Aim of the task:
If a line below contains "average", add it to your tally, then answer with the tally alone.

[[ Provided entries open ]]

Calculated properties

Task: estimate the DD-RSH-CAM result for a neutral Cu-on-At antisite in Sr2CuO2At [R-3m] (42-atom cell).
Answer: calculated widest band gap in the vicinity of the Fermi level 3.375 eV and calculated gap between the highest occupied and lowest unoccupied levels 3.375 eV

Simulation summary

- titanium molybdenum aluminum carbide (Ti3Mo2Al2C3) (space group R3m), V_C[0] (site 3 of 3), pure-element reservoirs, 40-atom supercell: SevenNet-0 (machine-learned potential) defect formation energy 1.77 eV
- cobalt nickel boride (Co5Ni7B4) (space group P1): r²SCAN calculated band gap 0.00 eV
- copper tin sulfide (Cu2SnS3) (space group Fdd2): r²SCAN volume 20.0 Å³/atom; vs lab value: Cu2SnS3 (Cc): volume 20.06 Å³/atom (293 K, diffraction)
- indium gallium aluminum antimonide (InGa4AlSb6) (space group P2), Te_Sb (next to 1 Al, 2 Ga and 1 In), 1 in every 24 substituted: HSE (remark: doubtful: it includes the strain energy of another functional's geometry) substitution energy 0.26 eV
- zircon-type HfSiO4, Al_Si, 25% Al-doped: mBJ net spin moment of the cell 1 μB, largest spin moment on one atom 0.216 μB
- Cd2OS (space group I-42d): vdW-DF3-opt1 (remark: doubtful: the gap is so narrow that the bands may be crossed or inverted) calculated band gap 0.12 eV
- ruthenium nickel silicide (RuNi3Si4) (space group R3), Ge_Si (next to 6 Ni, 1 Ru and 6 Si), 1 in every 16 substituted: MVS density of states within about 0.4 eV of the Fermi level 0.288 states/eV per atom
- tin oxide (Sn3O4) (space group Pbam): HSE median energy of the optical transitions 6.325 eV
- intermetallic Ru5Co (space group R32): HSE density of states within about 0.2 eV of the Fermi level 0.764 states/eV per atom
- ScAg2Sb (space group P4/mmm), neutral Sb vacancy, 32-atom cell, from the pure elements: PET-MAD-S 1.6 (machine-learned potential) defect formation energy 2.33 eV
- PtTiS2Te2 (space group P1): r2SCAN+rVV10 calculated band gap 0.00 eV
- zinc indium titanium oxide (ZnIn2TiO6) (space group R3), V_In[0] (site 2 of 2), periodic cell with 40 atoms: r2SCAN+D3(BJ)-ATM net spin moment of the cell 3 μB, largest spin moment on one atom 0.601 μB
Calculated properties

Compound & Symmetry & Case & measured & Functional & Result \\
\hline
Bi1 Cu4 O3 & P-1, #2 & - & - & r2SCAN+rVV10 & average volume per atom 13 Å³ per atom \\
Ga2 Mn3 Ni7 Y6 & C2/m, #12 & - & - & DFT (r2SCAN) & maximum magnetic moment on an individual atom 3.48 μ_B; magnetization 0.00 T; unsigned degree of spin polarisation at E_F 0.00 %; E(lowest non-FM order) − E(FM) -129 meV per magnetic atom \\
Al1 La1 O5 Zr1 & P2_1/c, #14 & - & - & DFT (r2SCAN) & net magnetic moment μ 0.0 Bohr magnetons per atom \\
Ag3 Ga1 O5 Sn1 & P2_1/c, #14 & - & - & r2SCAN+rVV10 & average volume per atom 13 Å³ per atom \\
Tl4O(CO3) & C2/m & - & - & DFT (r2SCAN) & theoretical bandgap 1.8 eV \\
Au1 Ba1 N1 Sr1 & Cmcm, #63 & - & - & r2SCAN+rVV10 & net magnetic moment μ 0.0 Bohr magnetons per atom \\
F1 Se2 Y1 & Pmmm, #47 & - & - & r2SCAN+rVV10 & net magnetic moment μ 0.0 Bohr magnetons per atom \\
(100)-oriented Au3 Bi2 Cs3 surface & Cmcm, #63 & - & - & DFT (r2SCAN) & surface formation energy 0.2 J m-2 \\
YNbF6 & P3 & - & - & DFT (r2SCAN) & density ρ 3.64 g cm⁻³; decomposition energy ΔE_d (compound minus competing phases) 102 meV atom⁻¹; cohesive energy of the solid 5.68 eV/atom; N(E_F) 0.15 per eV per atom \\
(041)-oriented Cu1 Rh5 Y6 surface & Cmmm, #65 & - & - & DFT (r2SCAN) & work function φ 3.0 eV \\
Mg3 N2 & P-4m2, #115 & - & Mg3 N2 (Ia-3): formation enthalpy -461.2 kJ/mol (298 K) & the learned potential PET-MAD, at its own relaxed structure and not DFT's & equilibrium volume predicted by a machine-learned interatomic potential 13.09 Å³ per atom; MLIP formation energy (MLIP-relaxed structures) -0.608 eV/atom; ML-potential decomposition energy (negative if stable, all structures relaxed with the same potential) 316 meV atom⁻¹ \\
N8 Na1 Sr3 Ti2 V2 & P4mm, #99 & double counting: following, bands: pbesol, kelvin: 600 & - & PBEsol+DMFT at 600 K, paramagnetic & energy gap from paramagnetic DMFT 0.0 eV; DMFT quasiparticle mass enhancement m*/m_b 1.74; DMFT electronic specific heat coefficient per formula unit 12.7 mJ/(mol K²); largest screened local moment along one axis from paramagnetic DMFT 0.50 μ_B; maximum DMFT instantaneous local moment √⟨m_z²⟩ 1.67 μ_B \\
Bi1 I1 O4 Y4 & Cmmm, #65 & - & - & DFT (r2SCAN) & modulus of rigidity 39 GPa; E-modulus 99 GPa \\
O4 Ru1 Ti1 & I4_1md, #109 & - & - & DFT (r2SCAN) & maximum magnetic moment on an individual atom 0.96 μ_B; magnetization 0.00 T; E(lowest non-FM order) − E(FM) -128 meV per magnetic atom \\
Ba6 Ni3 O10 & Immm, #71 & - & - & DFT (r2SCAN) & density ρ 6.32 g cm⁻³; decomposition energy ΔE_d (compound minus competing phases) 15 meV atom⁻¹; cohesive energy of the solid 5.11 eV/atom; N(E_F) 0.24 per eV per atom \\
ordered GaTe0.5Se0.5 & R3m, #160 & - & GaTe0.5Se0.5 (alloy, monoclinic, C2/m): band gap 1.8 eV (nanostructure, photoluminescence) & hybrid DFT (HSE06) & theoretical bandgap 1.2 eV \\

[[ Provided entries closed ]]

Result for this exercise:
2